Movie: Dawn of the Dead

Our Rating: 3.00

Strange as it may now seem, the ghoulishly pithy sequel to George A. Romero's "Night of the Living Dead" was released just as the shopping mall was becoming a cornerstone of American life. Most communities still didn't have one, and that awed distance lent just the right paranoiac atmosphere to Romero's story, in which a quartet of human plague survivors fended off the attacks of zombiefied "consumers" compelled to congregate at a shrine of commercialism. There was something profoundly disturbing about seeing the unkempt undead shuffle up escalators as Muzak droned endlessly in the background; the image supported the idea of the shopping center as a cold, indomitable megalith that could go right on living after the rest of us were gone.
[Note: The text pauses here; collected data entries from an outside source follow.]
Neural-network predictions for real and hypothetical materials:

ML-r2SCAN+U+rVV10, with HSE06's ε∞ run on MoU₇Ca₂O₂₂ (R3) finished: ε(0) = 20
ML-HSE06 run on ZnCu₂GeSe₂S₂ (Pmn2₁), N atom occupying a Se lattice site (N_Se) (remark: further charges may be stable) finished: (0/−1) level relative to the valence band maximum = 0.2 eV
ML-r2SCAN run on C49 titanium digermanide, neutral missing Ge atom (V_Ge), Ge-rich chemical potentials finished: E_f = 0.8 eV
ML-r2SCAN run on Pr3PdRh2Pb3 (P63/mmc) (remark: 4f levels left out) finished: estimated electronic band gap = 0.0 eV
ML-r2SCAN+rVV10 with HSE06 band edges run on Sb₂Te₃ (0001)/cubic CdS (111)A heterostructure finished: VBO (Sb₂Te₃ − CdS) = 0.6 eV
ML-r2SCAN+U run on MgFe₂(AsO₄)₂(OH)₂·8H₂O (P-1) finished: estimated electronic band gap = 2.9 eV
ML-r2SCAN run on BiYLa₂S₄ (P2/m) finished: formation energy per atom = -2.1 eV per atom
ML-r2SCAN with HSE06 band edges run on Mo₃Si/AlN (0001) Schottky contact (remark: this method failed a lab check) finished: ΦBn = 2.4 eV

| Formula | Space group | Functional | Shear modulus G [GPa] |
|---|---|---|---|
| CsRb2RhPbF11 | P21/c | ML-r2SCAN+rVV10 | 9.7 |
| RbLiBeH4 | P63 | ML-r2SCAN | 11.9 |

Estimates, from a fitted model

ML-estimated formation enthalpy [eV/atom]:
Ca3Rh, -0.31
HfB4, -0.62
Ti6GeN6, -1.60
Sr2CrO5, -2.67
BaBi2, -0.76
Ga2Ge2Se7, -0.53
Sr5Ca0.8Cd0.2O6, -3.04
GeBe2, -0.09
lutetium(III) bromide (No. 12), -2.12
MgCrS4, -0.91
Na3C2, 0.15
Bi4C3 (No. 166), 0.49
chromium disulfide, -0.76
SmTaH2O5, -2.70
Ti2W, -0.02
Sr2ZnSeO6, -2.20
ScSF, -3.09
Co3Si4 (No. 12), -0.39
LaAl12, -0.18
BiTe0.27Se0.73I, -0.32
AlH4C3O5, -1.20
Al2Ir, -0.83
O5N6, 0.20
K4CoO3, -1.41
RbRe4BrO17, -1.45
Y2Co3Cu3Si8, -0.50
V3P, -0.70
CsYBeO3, -3.07
WI4, -0.18
K2MgO2, -2.03
Tb2Yb3Al4Si10, -0.53
K2Mn2O3, -1.85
1. LaCuOS (102)/NaBr (100) interface, lattice match 2: ML-r2SCAN+rVV10 with HSE06 band edges band offset VBM(LaCuOS) − VBM(NaBr) 2.63 eV
2. F-43m SiC(100) on I4/mmm CaO2(001): ML-r2SCAN+rVV10 with HSE06 band edges band offset VBM(SiC) − VBM(CaO2) 0.23 eV
3. Cmcm InI(001) on I-42d CuGaSe2(110): ML-r2SCAN+rVV10 with HSE06 band edges band offset VBM(InI) − VBM(CuGaSe2) -0.01 eV
4. monoclinic Ga2O3 (100)/SnO2 (110) interface: ML-r2SCAN+rVV10 with HSE06 band edges band offset VBM(Ga2O3) − VBM(SnO2) 0.50 eV
5. Si2N2O (100)/GaAs (110) interface: ML-r2SCAN+rVV10 with HSE06 band edges band offset VBM(Si2N2O) − VBM(GaAs) -2.35 eV
6. Fm-3m NaCl(100) on P-3m1 SrMg2N2(0001): ML-r2SCAN+rVV10 with HSE06 band edges band offset VBM(NaCl) − VBM(SrMg2N2) -4.03 eV
7. Na3As (10-11)/MgF2 (101) interface: ML-r2SCAN+rVV10 with HSE06 band edges band offset VBM(Na3As) − VBM(MgF2) 6.53 eV
8. Pnma MgB4(100) on R-3m KTbS2(10-14): ML-r2SCAN+rVV10 with HSE06 band edges (remark: 4f levels left out) band offset VBM(MgB4) − VBM(KTbS2) 2.83 eV
9. P-3m1 SrMg2Bi2(0001) on Fm-3m BaF2(111): ML-r2SCAN+rVV10 with HSE06 band edges band offset VBM(SrMg2Bi2) − VBM(BaF2) 6.78 eV
10. MgSc2S4 (110)/Ba4Ta2O9 (0001) interface, lattice match 2: ML-r2SCAN+rVV10 with HSE06 band edges band offset VBM(MgSc2S4) − VBM(Ba4Ta2O9) 0.52 eV
11. CdTe (100)/MgWO4 (010) interface: ML-r2SCAN+rVV10 with HSE06 band edges band offset VBM(CdTe) − VBM(MgWO4) 3.15 eV
12. trigonal La2O3 (0001)/monoclinic Ga2O3 (100) interface: ML-r2SCAN+rVV10 with HSE06 band edges band offset VBM(La2O3) − VBM(Ga2O3) 0.76 eV
13. Fm-3m BaF2(111) on Pnma BaI2(001): ML-r2SCAN+rVV10 with HSE06 band edges band offset VBM(BaF2) − VBM(BaI2) -3.68 eV
14. CdSnP2 (110)/InAs (110) interface: ML-r2SCAN+rVV10 with HSE06 band edges band offset VBM(CdSnP2) − VBM(InAs) -0.28 eV
15. BaMg2As2 (0001)/Li3As (10-11) interface: ML-r2SCAN+rVV10 with HSE06 band edges band offset VBM(BaMg2As2) − VBM(Li3As) -0.07 eV
16. MgCl2 (0001)/AlInN2 (010) [wurtzite (10-10)] interface: ML-r2SCAN+rVV10 with HSE06 band edges band offset VBM(MgCl2) − VBM(AlInN2) -3.35 eV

an ML model of a dielectric-dependent hybrid+SOC predicts that β-(In0.25Ga0.75)2O3/β-Ga2O3, (010) orientation, at the in-plane lattice constant of β-Al1.25In0.5Ga0.25O3 (remark: this method failed a lab check) has a VBM of the first layer relative to the second layer of 0.0 eV. ML-DFT (r2SCAN) predicts that ScTi3Nb6Zn2Fe (I4/mmm) has a K0 of 129 GPa. ML-DFT (r2SCAN) predicts that a (001) slab of monoclinic Cs5RbH6 (No. 12) has a surface energy σ of 0.2 J/m^2. ML-r²SCAN+rVV10 predicts that the (110) surface of AgBSeO (Cc) has a surface energy σ of 0.3 J/m^2. ML-hybrid DFT (HSE06) predicts that monoclinic La2Zr2ZnO8 (No. 4) has a high-frequency dielectric constant ε∞ of 4.2. ML-r²SCAN+rVV10 gives a-(ZnO)0.81(Al2O3)0.19 (remark: a learned potential made the glass) an E_form of -2.2 eV atom⁻¹. ML-r²SCAN+rVV10 gives TiAl3(001) [I4/mmm] covered by Sc2C(0001) [P-3m1] (remark: this method failed a lab check) an ideal work of separation (W_sep) of 2.9 J/m^2. ML-DFT (r2SCAN) gives triclinic Sr3CaGa16O24 (No. 2) a predicted Eg of 2.8 eV. ML-DFT (r2SCAN) gives a (211) slab of cubic CuAuBe2 (No. 225) a WF of 4.7 eV. ML-DFT (r2SCAN) predicts that orthorhombic hydrated lime (No. 58) has a modulus of rigidity of 27 GPa. ML-DFT (r2SCAN) gives tetragonal Ba2PdO2Cl2 (No. 139) a modulus of rigidity of 29 GPa. ML-DFT (r2SCAN) predicts that warwickite-type MgInO(BO3) has a me* of 0.4 m0. ML-DFT (r2SCAN) gives a-Hf55N11H34 (at.%, 2.330 g/cm3) (remark: a learned potential made the glass) a static relative permittivity εr of 17. ML-r²SCAN with hybrid band edges gives the amorphous In0.7Nb0.3Al0.91N0.39–GaN interface (remark: a learned potential made the glass; this method failed a lab check) a CBM of the insulator relative to the semiconductor of 0.3 eV. ML-r²SCAN with HSE06 band edges gives the interface between Ni3Sb and Ge(001) (remark: this method failed a lab check) an n-type Schottky barrier of 0.6 eV. ML-DFT (r2SCAN) gives the (112) surface of Ca9Ti3Ge6N2 (P-1) a surface energy σ of 0.9 J/m^2. ML-DFT (r2SCAN) predicts that tetragonal MgZnSe2 (No. 122) has an effective mass (holes) of 0.9 m0. ML-r²SCAN+rVV10 gives a-Zr16As38Se11S35 (at.%) (remark: a learned potential made the glass) an elastic modulus of 28 GPa. ML-DFT (r2SCAN) gives triclinic Sr8Nb7CdGa10Pt7 (No. 1) a heat of formation of -0.6 eV atom⁻¹. ML-r²SCAN+rVV10 gives P-3m1 Co2AlSi2(0001) on R-3m RbSmSe2(0001) (remark: this method failed a lab check) an ideal work of separation (W_sep) of 0.3 J/m^2. an ML model of a dielectric-dependent hybrid+SOC predicts that β-Ga2O3/β-Al0.5In0.5GaO3 on β-Al0.75In0.25GaO3(001) (remark: this method failed a lab check) has a CBM of the second layer relative to the first layer of 0.0 eV. ML-hybrid DFT (HSE06) predicts that S-site N (N_{S}) in trigonal In4Se3S2 (No. 156) (remark: further charges may be stable) has an E(0/-) - E_VBM of 0.4 eV. ML-DFT (r2SCAN) predicts that RbMn4Al2As2 (P4/mmm) has a K0 of 36 GPa. ML-DFT (r2SCAN) predicts that V3TeS2F3 (Pna21) has a modulus of rigidity of 29 GPa.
Estimates, from a fitted model

# ML-estimated bandgap [electron volts]; ML-estimated enthalpy of formation ΔH_f [eV/atom]
Ce₃Tl₀.₈₁Zr₀.₇Sn₀.₃S₇ is 1.74, -2.0
Ir0.02Ru0.98O1.96 is 0.58, -1.1
Na0.97Ag0.03Br is 6.27, -1.8
Cs₀.₆₄K₀.₃₆N₃ is 5.22, -0.02
SmHo₀.₁Sc₀.₉O₃ is 5.49, -3.9
Ag₆Cl₃As is 1.63, -0.32
Mo₀.₁W₀.₉Se₂ is 1.60, -0.66
NaYGe₄O₁₀ is 4.99, -2.4
TlCdAsO₃ is 2.93, -1.2
Ag₂PtO₂ is 0.43, -0.34
Zn₀.₃Ga₀.₇P₀.₉S₀.₁ is 2.16, -0.55
WOF₂ is 1.52, -2.3
LiNb₀.₁₅Ta₀.₈₅O₃ is 4.23, -2.9
WS₀.₇₅O₂.₂₅ is 2.20, -1.7
CoPtO₃ is 1.84, -0.9
Sn₀.₃Ca₀.₇Se is 1.86, -1.6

Surrogate-model predictions for real and hypothetical materials (not simulated directly):

formula  method  remark  formation energy [eV/atom]
silicon boron tantalum oxide glass (B/(Si+B+Ta) = 0.43, Ta/(Si+B+Ta) = 0.11)  ML-r2SCAN+rVV10  a learned potential made the glass  -2.80
amorphous Te53Bi47 oxide  ML-r2SCAN+rVV10  a learned potential made the glass  -1.23
Nb–Ge–S glass (46 at.% Nb, 37 at.% Ge and 17 at.% S)  ML-r2SCAN+rVV10  a learned potential made the glass  -0.40
Al–As–Se glass (32 at.% Al, 10 at.% As and 58 at.% Se)  ML-r2SCAN+rVV10  a learned potential made the glass  -0.72
hafnium aluminum strontium oxide glass (Al/(Hf+Al+Sr) = 0.38, Sr/(Hf+Al+Sr) = 0.22)  ML-r2SCAN+rVV10  a learned potential made the glass  -3.48
tellurium silicon tungsten oxide glass (Si/(Te+Si+W) = 0.31, W/(Te+Si+W) = 0.16)  ML-r2SCAN+rVV10  a learned potential made the glass  -1.86
Ge–Sb–Te glass (7 at.% Ge, 42 at.% Sb and 51 at.% Te)  ML-r2SCAN+rVV10  a learned potential made the glass  0.03
hafnium zirconium lanthanum oxide glass (Zr/(Hf+Zr+La) = 0.09, La/(Hf+Zr+La) = 0.08)  ML-r2SCAN+rVV10  a learned potential made the glass  -3.75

Estimates from a network trained on simulations for possibly hypothetical materials.

## Nd3UO6Cl3 (space group P63/m)
ML-DFT-r2SCAN results
max. polar LO freq.: 708 1/cm

## Zn₄Cs₂Ge₃As₁₀ (space group Pnma)
ML-DFT-r2SCAN results
max. polar LO freq.: 283 1/cm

Task: estimate the ML-r²SCAN result for MnS₃Sr₃ (space group Cmcm) (evaluated at temperature T = 300 K).
Answer: volumetric specific heat at constant volume 1.5 MJ/(m³ K)

Q: What does ML-r²SCAN give for In₇LaY₇ (space group P312)?
A: The imaginary part of the dielectric constant due to interband transitions at 1.5 eV is 32.

Q: What does ML-r²SCAN give for Pd4GaGe3 (space group Pmm2)?
A: The elastic stiffness C12 is 120 GPa.

Task: estimate the ML-r²SCAN result for Eu₃F₁₀K (space group Fm3̄m).
Answer: energy separation to the next valence band of the same spin 0.00 eV

Task: estimate the ML-r²SCAN result for CaGe₂Ir (space group Cmcm).
Answer: elastic stiffness C12 59 GPa

Q: What does ML-r²SCAN give for K3Ag3As2 (space group R-3m)?
A: The hole effective mass including the polaron correction is 1.1 m_e.

Q: What does ML-r2SCAN+rVV10 shifted to the HSE06 gap give for Br₁₂H₃HgRbSr₃ (space group R32)?
A: The birefringence Δn at 589 nm is 0.05.

Q: What does ML-r²SCAN give for AuMg₈Sn₂ (space group Immm)?
A: The unscreened plasma energy (minimum over polarisation directions) is 4.1 eV.

Task: estimate the ML-HSE result for C₁₆H₁₂F₃NO₂ (space group P1̄).
Answer: predicted Eg^dir 3.6 eV

Q: What does ML-r²SCAN give for F₄Na₂Sn (space group C2/m) (evaluated at temperature T = 300 K)?
A: The lattice thermal conductivity along [001] is 1.5 W m-1 K-1.

Q: What does ML-HSE06 + spin-orbit coupling give for the GaP₀.₇₅Sb₀.₂₅/In₀.₁₂₅Ga₀.₈₇₅P heterojunction, coherently strained to (001)-oriented GaAs?
A: The predicted bandgap of GaP₀.₇₅Sb₀.₂₅ is 1.5 eV.

Task: estimate the ML-r2SCAN+rVV10 result for Ca2P2Se6 (space group R-3) (at 300 K).
Answer: lattice thermal conductivity (kL) 2.3 W m-1 K-1

Q: What does ML-HSE06 + spin-orbit coupling give for the In₀.₈₇₅Ga₀.₁₂₅As₀.₈₇₅Sb₀.₁₂₅/GaSb heterojunction, coherently strained to (001)-oriented InP?
A: The predicted bandgap of GaSb is 0.7 eV.

Task: estimate the ML-r²SCAN result for Cs₃La₂NpSe₆ (space group C2/m) (evaluated at temperature T = 300 K).
Answer: lattice thermal conductivity along [001] 1.4 W m-1 K-1

Q: What does ML-r²SCAN give for MgPd₃Si₇ (space group P3)?
A: The rms band velocity at the Fermi level is 5.2 ×10⁵ m/s.

Task: estimate the ML-r²SCAN result for Al₂MgO₈V₃ (space group R3̄m).
Answer: D_calc 4.3 g/cm3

Now, of course, the mall is as familiar a leisure environment as our own living room. It's just another place to go, and thus this slick remake is just another movie to see. Instead of blood-soaked social commentary, it settles for a mischievous mélange of popcorn-flick set pieces -- a few of them admittedly brilliant. There's a memorably twisted maternity scenario, an apocalyptic vehicular breakout and a spirited round of shoot-the-zombie target practice played with a friendly fellow stationed on the roof of a neighboring gun shop. (Next-door neighbors? So much for panicked desolation.)

As conceived by first time-director Zack Snyder and screenwriter James Gunn (a Troma vet who penned the Scooby Doo movies -- ruh-roh!), the remake ups the stakes a bit, starting off with a larger number of trigger-happy refugees and bringing in even more as the world outside goes to hell in a handcart. There are so many new faces to greet, in fact, that their individual personality arcs tend to get crammed right out of the story. At the screening we attended, one in-the-know fellow assured his friends that the DVD version would include several more minutes of "character stuff." Frankly, we pine for the days when such "extras" were included in the actual movie, but at least we have a future shopping experience to look forward to -- at the mall, naturally.